This comes after a long period in which the committee has writhed in discomfort from the criticisms of the owner, and has spent thousands of dollars in legal fees trying to find a way to silence him. The owner institutes an adjudication in an effort to have the s.45 order against him rescinded, and lays out in great detail the persecution and defamations he has suffered as the result of his efforts to get the committee to obey the Strata Act.

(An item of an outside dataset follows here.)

even one that isn't marked as still changing. By-products never return, one with a metal, Si or B but no C or H leaves no faster than its vapour pressure in that functional allows (where it isn't also a reactant, and the calculated solids and 100 Pa of O2 can make it up; RPBE's is often many powers of ten above the others', and can give false etching), and the face keeps its structure. In a cycle, residues stay on top and block the face, and a solid that their chemical potentials favour is only noted. The precursor was also run by itself, on the steps that all its cycles on this face share, and once more with its metal's carbides, nitrides, oxides and phosphides free to grow and one atomic layer of the film within reach. Any carbon of its own can also become graphite, with no barrier, in a third such run, and in no other. No other solid has a surface of its own, so the model can miss the growth of an oxide that ends a real window. A gas whose solids weren't calculated is assumed to have another halide's vapour pressure: RuCl3 takes RuI3's. In rev-vdW-DF2 at 300 °C, 37 pairs of one metal's like chlorides, bromides and iodides, of which at least one was under 100 Pa, differed by a mean 0.8 powers of ten (6% of the free energy of vaporisation), and Mo's and Rh's fluorides by up to 4.", "crowding": "A fragment's binding weakens as in DFT's layers of it, or of one with the same two or more atoms other than H, and steeply beyond the densest, which a small cell can make too sharp for a large ligand. Any other, and NH3, is raised by the layer's spreading pressure times its van der Waals footprint, and if it's volatile by at most its binding. A gas with a calculated vapour pressure counts as volatile above 1e-4 Pa, a sharp switch that can itself set an onset. A metal complex's saddle is raised as its reactants are, and any other by the mean of its two sides. There are no hydrogen bonds between unlike species, so NH3 and H2O are hindered too much. In 267 of our rev-vdW-DF2 calculations of a fragment or a saddle in a layer of another, made after this rule was chosen, the mean rise was 0.60 eV, and 0.93 eV by this rule, whose mean error was 0.45 eV (68% of the rises' mean size). 67% of those layers were of O, H, NH or Cp, and 89% on pure metals. A full layer can jam, since a step's products need their whole size in it, which can give a false lack of growth. Growth can be very sensitive to those sizes: making one residue 7% smaller cut one cycle's a hundredfold, and giving fragments that differ only in H their own sizes, in place of one, moved some onsets by over 200 K, in several functionals alike. The model also assumes that H crowds only H, that bare metal atoms crowd only each other, that a co-reactant's own O, N, halogen, Si, B, Al or Zn species crowd only each other (but for O beside a halide or oxide precursor), and that all the rest crowd each other. In DFT's layers those groups do crowd each other. The assumption stands in for a real layer's defects and for reactions on top of it, so the groups' amounts can add up to more than a real face holds. One further run has a single group."}, "checks_against_measurements": ["This model missed our pass mark against published processes (70% of each outcome right, and temperatures within 50 K, better than guessing their median and 75% in order). So did an earlier version, whose cases guided its changes. It ran at its own doses, on flat faces, and is fitted to no case, but wasn't built blind to any. Growth counted, self-limited or not, at any temperature that the paper tried, unless one foreign solid stayed favoured. The figures are rev-vdW-DF2's. Its new cases are too few for a pass. Of 6 processes that grew the metal, it grew it in 3, but all of those are just old cases with one more dose. In 6 that grew an oxide or a nitride, it grew no metal, but nothing else either. For 7 precursors, its temperatures of decomposition were a mean 226 K from the published ones (43% of the absolute temperature; +162 K with its sign), or 123 K (24%; +37 K) if their carbon can become graphite, against 85 K for guessing their median. Many of the published ones are only upper bounds, and one is disputed. On the old cases, which are no test of the changes, it grew the metal in 19 of the 24 that did (RPBE in 4, and rev-vdW-DF2 in 1 if every adsorbate crowds every other), and wrongly in 3 of the 11 that didn't. It was off by 78 K (16%; +58 K) in 18 lowest reported temperatures of growth, against 47 K for guessing, and by 267 K (50%; +255 K) in 8 of decomposition, or 126 K (24%; +37 K) with graphite, against 86 K. Temperatures outside 50 to 650 °C count as those ends, and without graphite 9 of the 15 precursors didn't decompose below 650 °C. Most of the processes that grew the metal burn the ligands of Ru, Rh or Ir, and none confirms the model's growth from a chloride, or of a silicide or an aluminide.", "Against the tabulated enthalpies of 26 whole reactions of 12 precursors (halides, carbonyls and RuO₄), for each molecule of precursor, the mean absolute error was 1.57 eV (47% of the mean size) in rev-vdW-DF2, 1.59 (47%) in r²SCAN+rVV10, 1.94 (57%) in optB88-vdW and 1.76 (52%) in RPBE. Every one was too far uphill in every method, so the methods' spread doesn't show this error. VASP repeated three of them in all but RPBE, and was a further 0.05 to 0.36 eV uphill (2% to 13% of the error). In rev-vdW-DF2, 93 differences between them of over 0.3 eV (5.1 on average) were 15% off, and 95% had the right sign. So rev-vdW-DF2 missed our pass mark (0.5 eV and 15%). For 3 that burn two precursors' ligands, the mean absolute error was 5.53 eV (8.9% of the mean size) in rev-vdW-DF2, 4.46 (7.1%) in r²SCAN+rVV10, 5.67 (9.1%) in optB88-vdW and 4.88 (7.8%) in RPBE. So rev-vdW-DF2 missed 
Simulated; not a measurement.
{"material": "Hf0.5Zr0.5O2 with Y on 6.25% of the cation sites, Gd on 6.25% of the cation sites and compensating vacancies on 3.12% of the O sites, stress-free", "wanted": "its permittivity, stiffness and piezoelectric constants", "series": ["Hf0.5Zr0.5O2 with 2 X on cation sites, 2 Gd on cation sites and 2 anion vacancies, in a cell of 32 formula units, stress-free: the element X changes", "Hf0.5Zr0.5O2 with n Y on cation sites, n Gd on cation sites and n anion vacancies, in a cell of 32 formula units, stress-free: the number n changes", "Fluorite oxides with 2 Y on cation sites, 2 Gd on cation sites and 2 anion vacancies, in a cell of 32 formula units, stress-free: the host changes", "Hf0.5Zr0.5O2 with 2 Y on cation sites, 2 X on cation sites and 2 anion vacancies, in a cell of 32 formula units, stress-free: the element X changes"], "method": "Plane-wave PAW DFT in our DFT code, at 0 K, in a neutral periodic cell of 32 formula units, Hf14Zr14Y2Gd2O62, with a smooth cutoff centred at 570 eV (510 in HSE06). Structures were searched with the learned potential PET-MAD, and relaxed on the forces of r²SCAN+rVV10. The cations are in one fixed quasi-random arrangement. Vacancies and guest anions are on the lowest sites that a search of each stress-free phase found. The search for the tetragonal phase leans against forms in which Hf and Zr lose their eighth bond, so such a form can lie lower. The cell's edges are relaxed and its angles held, but for the monoclinic one. The 4f shell of Gd is held in the core. Values in r²SCAN, PBEsol, LDA and HSE06 are each relaxed again in that functional, on its own lattice. Gaps are between the last filled and the first empty level on four k-points that include Γ, after a search for lower electronic states. Optical permittivities and Born charges are by perturbation theory, on k-points that our DFT code refines. The ions' harmonic response, the stiffness and the Berry phases are by finite differences on the k-point (¼, ¼, ¼), and in HSE06 on those four points.", "definitions": "Permittivities are relative and at fixed strain, stiffnesses are at fixed field, and piezoelectric constants are the proper ones. All are those of one domain, with no part from moving walls, hopping defects or a change of phase. Axes 1, 2 and 3 are x, y and z, which lie along or near each cell's a, b and c. In the polar phase a is the long axis, and c points along the polarisation as counted from the fluorite structure. The tetragonal phase has a cell like the fluorite's, and its fourfold axis is that of its largest shift, which is usually a. d33f is along c, with the plane across it clamped. A mean is a third of the trace. The effective polar frequency is that at which one vibration with all the Born charges' strength would give the ions' part of the permittivity. The shifts are means along axis 3, for a field or a strain along it, and linearity is tested only there. Coordinations are Hoppe's effective ones.", "known_errors": ["Mean errors of r²SCAN+rVV10 against measurements at room temperature, with marks that were set beforehand: monoclinic and polar fluorites' static permittivity, 17% on 4 values (mark 25%); bulk yttria-stabilised zirconia's static permittivity, 21% on 4 values (mark 20%) and 44% on 1 change with doping, which misses; doped tetragonal and cubic films' static permittivity, 41% on 6 values (mark 25%), which misses; yttria-stabilised zirconia's optical permittivity, 9% on 1 value (mark 10%).", "For HfO2 and its alloys alone, the sizes were off by these amounts: static permittivity −31 to +145% (8 values).", "For ZrO2 and its alloys alone, the sizes were off by these amounts: static permittivity −11 to +27% (6 values); optical permittivity +9% (1 value).", "Laboratories differ by up to about half on these permittivities. Stiffnesses, piezoelectric constants, strained films and uncompensated vacancies weren't checked against measurements.", "Against denser k-meshes, in one or two doped cells, the semilocal permittivities, stiffnesses and e33 moved by 0.2% at most, and the shears' e by under 2%, but the one k-point splits tetragonal HfO2's two equal principal values by up to 6%.", "In 16 polar cells VASP, along our DFT code's patterns of shifts, differed on average by 2.9% in the ions' part of ε33, 3.7% in e33 and 0.6% in C33.", "In 3 doped hafnias, the standard deviation between two or three quasi-random arrangements was 0 to 2% in the monoclinic phase's mean static permittivity, 1 to 5% in the polar one's, 18 to 39% in the tetragonal one's and 7 to 43% in e33.", "In 5 doped zirconias, the standard deviation between two or three quasi-random arrangements was 0 to 1% in the monoclinic phase's mean static permittivity, 1 to 10% in the polar one's, 2 to 7% in the tetragonal one's and 3 to 32% in e33.", "In 49 random cases, two searches for the structures ended over 2 meV per formula unit apart in 21 of 218 phases, so a lower form may remain."], "doubts": ["Some of these results are doubtful; see the notes after them."], "phases": {"polar orthorhombic (Pca2₁)": {"mean_static_permittivity":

The adjudicator dismisses the application, finding it “misconceived” because all the lot owner had to do was a) ask the committee to rescind the order, and if it refused, b) ignore it. The adjudicator had no “declaratory” powers to order the committee to rescind. If and when the lot owner breached the order by allegedly offending again, the committee could take action under s.203, and all the arguments the lot owner put before the adjudicator could then be used in his defence.
Problem. The SSMA – which under s.45 permits a notice of by-law breach to be issued against a lot owner, cannot be challenged under s.138 until or unless the committee cites him for an further alleged breach. The pejorative, even defamatory nature of the s.45 order remains on the strata records, unfairly to the disadvantage of the lot owner.
Is the adjudicator correct? Does he have declaratory powers? If not, how could a dispute like this be resolved? What is the use of s.138 which says that: “An adjudicator may make an order to settle a dispute or complaint about a) an exercise of, or a failure to exercise, a function conferred by or under this Act or the by-laws in relation to a strata scheme.”
Seems pretty clear, doesn’t it? Or is this another hole in the Strata Act?